Russian Defense Minister Sergei Shoigu told Putin in a televised meeting on Monday that Russian forces were in control of Luhansk, which along with neighboring Donetsk province make up Ukraine’s industrial heartland, the Donbass. Shoigu told Putin that “the operation” was completed on Sunday after Russian troops captured the town of Lysychansk, the last stronghold of Ukrainian forces in Luhansk. Putin, in turn, said that the military units “that took part in active hostilities and achieved success, victory” in Luhansk, “need to rest, increase their combat capabilities.”
Retreat was chosen over encirclement, says Ukraine
Putin’s statement came as Russian forces sought to push their offensive deeper into eastern Ukraine after the Ukrainian military confirmed its forces had withdrawn from Lysychansk on Sunday. Luhansk Governor Serhii Haidai said on Monday that Ukrainian forces had withdrawn from the city to avoid encirclement. “There was a risk of encircling Lysychansk,” Haidai told The Associated Press, adding that Ukrainian troops could have held on for a few more weeks, but would have potentially paid a very high price. “We were able to make a central withdrawal and evacuate all the wounded,” Heidai said. “We got all the equipment back, so from that point the withdrawal was well organized.” In this handout photo released by the Russian Defense Ministry’s Press Service on Sunday, Russian soldiers place a Russian national flag over an administrative building after capturing the eastern village of Bilohorivka, in eastern Ukraine. (Press Service of the Russian Ministry of Defense/The Associated Press) The Ukrainian General Staff said Russian forces are now focusing their efforts on pushing towards the Shiversk, Fedorivka and Bakhmut line in the Donetsk region, about half of which is controlled by Russia. The Russian military has also stepped up its shelling of the key Ukrainian strongholds of Sloviansk and Kramatorsk, deeper into Donetsk. On Sunday, six people, including a nine-year-old girl, were killed in Russian shelling of Sloviansk and 19 others were injured, according to local authorities. Kramatorsk also came under fire on Sunday. An intelligence briefing on Monday from the British Ministry of Defense backed the Ukrainian military’s assessment, noting that Russian forces “now almost certainly” will turn to take Donetsk. The briefing said the conflict in Donbass was “severe and corrosive” and unlikely to change in the coming weeks.

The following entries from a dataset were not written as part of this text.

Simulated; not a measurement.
{"formula": "FeCo4Zn2", "space_group": "Cmmm", "property": "magnetic ground state among collinear orders", "method": {"name": "r²SCAN", "program": "dft", "known_error": "On metals of V to Ni other than oxides and halides in our tests, it told rightly whether a magnet has a net moment or is an antiferromagnet in 82 of 96, made strong magnets' net moments 14% too large on average, and gave moments to 13 of 22 that have no magnetic order. Its competing phases and elements may have used any of our builds. Put on one zero, their energies agreed within 0.13 meV per atom in nine of ten, but about one magnetic run in fifty ended in another state."}, "notes": ["The moments are spins alone, and a site's is that within a sphere whose radius is about 0.4 of its atom's shortest bond.", "A label such as Co1 counts that element's sites, in the structure's order.", "Moments that are too large can reverse the polarisation's sign, as they do in iron.", "r²SCAN puts the magnetic metals Cr, Fe and Co too low in energy beside many of their compounds, so one that has been made can seem unstable, most of all where that element is among its competing phases.", "In our tests r²SCAN made most magnetic metals' net moments too large, a few by over half. A weak moment can be several times too large, and even a large one may not be real."], "caution": "Some of these results are doubtful; see the notes after them.", "structure": {"cell": {"a": 2.766, "b": 22.011, "c": 2.806}, "sites": [["Fe", "2a", 0, 0, 0], ["Co", "4i", 0, 0.1272, 0], ["Co", "4j", 0, 0.4341, 0.5], ["Zn", "4j", 0, 0.3004, 0.5]], "relaxed_in": "r²SCAN", "starting_structure": "a calculated one from the Alexandria database"}, "values": {"magnetic_order": "ferromagnetic", "kind_of_order_is_decided_in_this_method": true, "net_moment_μB_per_formula_unit": 9.98, "magnetisation_T": 1.36, "site_moments_μB": {"Fe": 2.96, "Co1": 1.79, "Co2": 2.06, "Zn": -0.03}, "spin_polarisation_at_fermi_level_percent": -52, "list_of_orders": [{"order": "parallel spins", "energy_meV_per_magnetic_atom": 0}, {"order": "spins opposed in none of the Co1–Co2 pairs at 2.39 Å and all of the Co1–Co1 pairs at 5.59 Å", "energy_meV_per_magnetic_atom": 6.3}, {"order": "spins opposed in all of the Co1–Co2 pairs at 2.39 Å and none of the Co1–Co1 pairs at 5.59 Å (1.1 to 1.8 μB on Co)", "energy_meV_per_magnetic_atom": 257}, {"order": "Co opposed to Fe", "energy_meV_per_magnetic_atom": 314}]}, "ground_state": {"method": "r²SCAN", "program": "dft", "energy_above_hull_meV_per_atom": 95}, "notes_on_the_results": {"notes": ["By their coarse meshes of k-points, the list's energies can be several meV off.", "The polarisation is averaged over about 0.1 eV, and is negative since it favours the minority spin.", "The crystal's relaxation moved far from the starting structure.", "This is the lowest state found from 31 collinear starts. The list's distances and energies, per Fe or Co atom, are from rougher runs with fewer k-points, on the structure relaxed from parallel spins. With the two compared states relaxed and with the full k-points, the best other state lies 7.8 meV per Fe or Co atom higher. The list leaves out further states, from +260 up."]}}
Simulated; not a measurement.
{"formula": "Sr2Ca(PO4)2", "space_group": "R-3m", "property": "relaxed structure and formation energy", "method": {"name": "r²SCAN", "program": "dft", "known_error": "On oxides and halides in our tests, it missed measured formation enthalpies by 0.07 eV per atom and volumes by 1% on average. Its competing phases and elements may have used any of our builds. Put on one zero, their energies agreed within 0.13 meV per atom in nine of ten, but about one magnetic run in fifty ended in another state."}, "notes": ["The hull is built from a list of measured and predicted phases of these elements, in the same method. Most of those were relaxed by a learned potential and then loosely by DFT, which in a few left the potential's cell as it was.", "A label such as O1 counts that element's sites, in the structure's order.", "The formation energy is relative to fcc Sr (ferromagnetic in r²SCAN, unlike the real metal; the moments lower that metal by about 8 meV per Sr atom), fcc Ca, black P (measured enthalpies usually start from red P or else from white P, which lies higher) and O₂ molecules.", "Our list of phases has no other structure of this formula, so none was compared.", "The gap in r²SCAN is typically 20 to 30% too narrow, by our tests."], "caution": "Some of these results are doubtful; see the notes after them.", "structure": {"cell": {"a": 5.348, "c": 19.52}, "sites": [["Sr", "6c", 0, 0, 0.2049], ["Ca", "3a", 0, 0, 0], ["P", "6c", 0, 0, 0.4037], ["O", "6c", 0, 0, 0.3258], ["O", "18h", 0.1576, 0.8424, 0.5696]], "relaxed_in": "r²SCAN", "before_relaxation": {"source": "a calculated one, made by putting other elements into a structure from the Materials Project or the Crystallography Open Database and relaxing it with the learned potential PET-OMat", "space_group": "R-3m", "cell": {"a": 5.415, "c": 19.726}, "sites": [["Sr", "6c", 0, 0, 0.2059], ["Ca", "3a", 0, 0, 0], ["P", "6c", 0, 0, 0.4036], ["O", "6c", 0, 0, 0.3259], ["O", "18h", 0.1573, 0.8427, 0.5698]]}}, "values": {"formation_energy_eV_per_atom": -3.14, "energy_above_hull_meV_per_atom": 14, "cohesive_energy_eV_per_atom": 5.85, "band_gap_eV": 6.36, "gap_is_direct": false, "least_direct_gap_eV": 6.53, "density_g_per_cm3": 4.18, "volume_Å3_per_atom": 12.4, "magnetic_order": "none", "dimensions_of_bonding": 3, "is_polar": false, "nearest_neighbours_Å": {"P–O": 1.52, "Sr–O": 2.36, "Ca–O": 2.5}, "neighbours": {"Sr": "10 O (1 at 2.36, 3 at 2.66 and 6 at 2.74 Å)", "Ca": "12 O (6 at 2.50 and 6 at 3.09 Å)", "P": "4 O (1 at 1.52 and 3 at 1.55 Å)", "O1": "1 P at 1.52 Å, 1 Sr at 2.36 Å and 3 Ca at 3.09 Å", "O2": "1 P at 1.55 Å, 1 Ca at 2.50 Å and 3 Sr (1 at 2.66 and 2 at 2.74 Å)"}, "shortest_distances_of_other_pairs_Å": {"Ca–P": 3.38, "Sr–Sr": 3.43, "Sr–Ca": 3.98}, "lowest_mixture_of_other_formulas": [{"formula": "Sr3(PO4)2", "space_group": "R-3m", "share_of_atoms": 0.667, "formation_energy_eV_per_atom": -3.162, "structure_is_from": "the Materials Project"}, {"formula": "Ca3(PO4)2", "space_group": "R3", "share_of_atoms": 0.333, "formation_energy_eV_per_atom": -3.138, "structure_is_from": "the Materials Project"}], "energy_above_that_mixture_meV_per_atom": 14}, "notes_on_the_results": {"notes": ["A learned potential took the relaxation's first steps, and DFT finished it. Its relaxation looked for no distortion of lower symmetry, except any that an order of spins or orbitals brings. A separate calculation of its harmonic phonons, in the same method, gave an imaginary mode. That may mean that the crystal would distort at 0 K. These values are for the structure as given.", "Through its 10 O, Sr shares faces with 3 Sr and 4 Ca, edges with 3 P, and corners with 6 Sr and 4 P. Through its 12 O, Ca shares faces with 8 Sr, and edges with 6 Ca and 6 P. Through its 4 O, P shares edges with 3 Sr and 3 Ca, and corners with 4 Sr.", "No moments survive from a start with parallel spins.", "The band gap is indirect, from the zone-boundary point k = (0, 0, 1.5) to Γ. The least direct gap lies at Γ. Here k is in the reciprocal axes of the conventional cell."]}, "run_times": {"relaxation_and_ground_state": ["The learned potential PET-MAD, first guess at the structure, which DFT may not use (13 atoms): 12 s on 4 vCPUs (Intel Xeon).", "r²SCAN single point, 2 runs (13 atoms): 7 s (245 k-points) and 10 s (108 k-points, spin-polarised) on 4 vCPUs (Intel Xeon 6975P-C).", "r²SCAN relaxation (13 atoms, 108 k-points, 5 steps): 7 s on 16 vCPUs (AMD EPYC).", "r²SCAN single point with band energies, 2 runs (13 atoms, 108 k-points): 5 s (bands at 17 k-points) and 7 s (bands at 51 k-points) on 4 vCPUs (AMD EPYC 9R45).", "Together these used 4.6 vCPU-minutes."]}}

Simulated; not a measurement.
{"formula": "NbRh3In2", "space_group": "P4/mmm", "property": "plasma frequency and Fermi velocity", "method": {"name": "r²SCAN", "program": "The DFT code and BoltzTraP2 26.3.1", "known_error": "In our tests on 28 metals, its plasma frequencies missed the measured ones by 13% in the median and were mostly too high, most of all in the magnets Fe and FeSn, at 1.7 and 2.6 times the measured."}, "notes": ["BoltzTraP2 interpolated the bands from 207 irreducible k-points. The sums over the Fermi surface are at 300 K, without spin–orbit coupling. The plasma frequency is Drude's, unscreened. All electrons are taken to have one mean free path λ, which isn't calculated. Correlations that make electrons heavier are left out."], "values": {"plasma_frequency_eV": 4.75, "rms_fermi_velocity_1e5_m_per_s": 5.28, "resistivity_times_mean_free_path_1e-16_ohm_m2": 12.9, "lowest_plasma_frequency_eV": 4.48, "highest_plasma_frequency_eV": 5.23, "resistivity_times_mean_free_path_along_best_axis_1e-16_ohm_m2": 12.9, "resistivity_times_mean_free_path_along_worst_axis_1e-16_ohm_m2": 12.9}, "structure": {"cell": {"a": 3.008, "c": 10.745}, "sites": [["Nb", "1a", 0, 0, 0], ["Rh", "1d", 0.5, 0.5, 0.5], ["Rh", "2h", 0.5, 0.5, 0.1654], ["In", "2g", 0, 0, 0.3349]], "relaxed_in": "r²SCAN", "starting_structure": "a calculated one from the Alexandria database"}, "ground_state": {"method": "r²SCAN", "program": "dft", "energy_above_hull_meV_per_atom": 43, "magnetic_order": "none"}, "notes_on_the_results": {"notes": ["The plasma frequency is 4.48 eV in the ab plane and 5.23 along c, with a root mean square of 4.75. On their own k-mesh, these sums have 0.50 states per eV and atom at the Fermi level."]}, "run_times": {"this_property": ["r²SCAN single point with band energies, 3 runs (6 atoms, 486 k-points): from 12 s (bands at 84 k-points) to 25 s (bands at 320 k-points) on 4 vCPUs (AMD EPYC), summing to 54 s.", "BoltzTraP2, band interpolation and Boltzmann transport, 2 runs (6 atoms): 10 s (7 bands, 84 irreducible k-points) and 12 s (10 bands, 207 irreducible k-points) on 4 vCPUs (AMD EPYC).", "Together these used 5.1 vCPU-minutes."]}}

Moscow has no resources for quick land gains
While the Russian military has a huge advantage in firepower, military analysts say it has no significant superiority in troop numbers. This means Moscow lacks the resources to make quick land gains and can only advance slowly, relying on heavy artillery and missile barrages to soften Ukrainian defenses. WATCHES Ukrainian army unit fighting on the front lines of Donbass:
A look at the war in Ukraine, from the front line in Donbass
As the fighting continues in Eastern Ukraine, every weapon and every ounce of resolve counts for this Ukrainian unit fighting on the front lines in the Donbass region. Russian President Vladimir Putin has made capturing all of Donbas a key goal in his war in Ukraine, now in its fifth month. Moscow-backed separatists in Donbas have been fighting Ukrainian forces since 2014, when they declared independence from Kyiv after Russia annexed Crimea from Ukraine. Russia formally recognized the self-proclaimed republics days before its February 24 invasion of Ukraine. In his nightly video address, Ukrainian President Volodymyr Zelensky acknowledged the withdrawal but vowed that Ukrainian forces would fight back. “If the command of our army withdraws people from certain parts of the front where the enemy has the greatest fire superiority, especially this applies to Lysychansk, it means only one thing: We will return thanks to our tactics, thanks to the increase in the supply of modern weapons Zelensky said. Since failing to capture Kyiv and other regions in northeastern Ukraine early in the war, Russia has focused on Donbass, unleashing heavy shelling and engaging in house-to-house fighting that has destroyed towns in the region. Russia’s invasion has also devastated Ukraine’s agricultural sector, disrupting supply chains for seeds and fertilizers needed by Ukrainian farmers and preventing the export of grain, a key source of revenue for the country.
Grain exports are expected to reach only 35% of the 2021 total
In its report on Monday, Britain’s Ministry of Defense pointed to the Russian blockade of the key Ukrainian port of Odesa, which has severely curtailed grain exports. They predicted that Ukraine’s agricultural exports would reach only 35 percent of the 2021 total this year as a result. As Moscow pushed its offensive into eastern Ukraine, areas in western Russia came under attack on Sunday in a revival of sporadic apparent Ukrainian raids across the border. The governor of the Belgorod region in western Russia said fragments of an intercepted Ukrainian missile killed four people on Sunday. Two Ukrainian drones were shot down in the Russian city of Kursk, according to the Russian Defense Ministry. In this handout photo from video released by the Press Service of the Russian Defense Ministry on Monday, a man places a Russian national flag on a balcony of a residential building in Lysychansk. (Press Service of the Russian Ministry of Defense/The Associated Press) In other developments:
Ukrainian soldiers returning from the front lines in eastern Ukraine’s Donbas region — where Russia is waging a heavy offensive — describe life during what has turned into a grueling war of attrition as apocalyptic. Two Russian planes departed Bulgaria on Sunday carrying dozens of Russian diplomats and their families amid a mass expulsion that has fueled tensions between the historically close nations, a Russian diplomat said.